When I visited the ophthalmologist a few days ago, he strongly suggested I get new glasses because my prescription had changed more than 0.25 diopters in both eyes. I thought about going to Costco in the hopes it would save me some money, and I might have done that in a normal year – but this year, staying out of Costco is high on my priority list. I’ve gotten glasses online with fair success – but I’ve only been willing to do that for special-purpose glasses for golf or sitting at the computer. So this afternoon, I returned to the ophthalmologist to visit the optician there.

I was still interested in saving money, so I brought my current backup glasses to see if the frame could be reused. I never found the answer to that question – the optician explained that I could get a brand new frame for no co-pay with my VSP benefits; I ordered the new frame. The old frame (and lenses) will go to the Lions’ Club so someone will be able to use them – just not me.

Both Diane and I decided we like our new Macs, so we sent our old ones back to Apple for trade-in. For the first time in more than a decade, we don’t have any “Pro” Macs in the house – but we do have two Airs and two Minis.

Shelter-in-Place Journal, Day 286

This blog runs on a Linux server on Linode (referral link). I use the server for a few other purposes, too; one of its tasks is to send us selected items from the paper every morning. It usually runs smoothly, but this morning, we didn’t get the email from the server, nor any error messages. I logged onto the server and ran the summary program at the console; it seemed to work but at the very end, I got a message: “Killed”.

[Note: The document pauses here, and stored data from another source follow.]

Computed values

Compound	Space group	Case	Functional	Remark	Electron affinity [eV]
In2S3	R-3c	(10-10) surface, 3.8 Å film	sX-LDA	-	4.5
ordered HfS0.2Se1.6Te0.2	#8	2D slab, 1 monolayer	r2SCAN+D3(BJ)	-	4.9
WSTe	P63mc	sheet, 2 layers	r2SCAN	doubtful	3.0
CaTlTeI	-	substitutional selenium on the iodine site in a sheet, substitution level 1/9	r2SCAN+D3(BJ)	doubtful	5.8
(100)-oriented ordered PbSe0.5Te0.5 surface	#141	9.4 Å thick film	HSE06	-	3.6
Re2SSeTe2	P-1	sheet, 2 layers	LDA	-	4.3
ordered Cd0.5Zn0.5S	-	(110)-oriented slab, ~10 Å slab cut parallel to {21-30} of the hexagonal parent structure, with Se occupying the outermost S sites	HISS	-	3.7
GeSi5	P2/c	(001) surface, 12.3 Å film, hydrogen-capped	PBEsol	-	3.9
(010)-oriented Pb3TeO4I2 surface	#38	8.6 Å thick film	HISS+SOC	-	4.8
(10-10)-oriented Cs2CaCdI6 surface	#164	14.3 Å thick film	PBEsol+D3(BJ)	-	3.0
(11-20)-oriented ordered Mg0.25Hg0.5Zn0.25S surface	#160	8.0 Å thick film	HISS	-	4.0
La2Ti2O7	-	(110) film, about 12 Å thick (on the ordered crystal's own axes), with Se for the outermost O	PBEsol	-	3.5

I knew I hadn’t written any such message into my program, so I started digging. I didn’t have to dig far – as soon as I looked at the system log, I saw messages from the “oom-killer” program, followed by a message: “Out of memory: Killed process”¦”.

I ran top and found that my memory was almost all in use, as was my swapfile. I rebooted, and things seemed better – but I did some more web searching and found out how to check the size of the swapfile – it was only 256MB on a 1GB image, far less than recommended.

I stopped the machine and reallocated space to give me a 2GB swapfile; I hope that solves the problem. As of this minute, the system is using 416MB of the swapfile, but there’s also nearly 400MB free main memory – I hope it knows what it’s doing, because I don’t!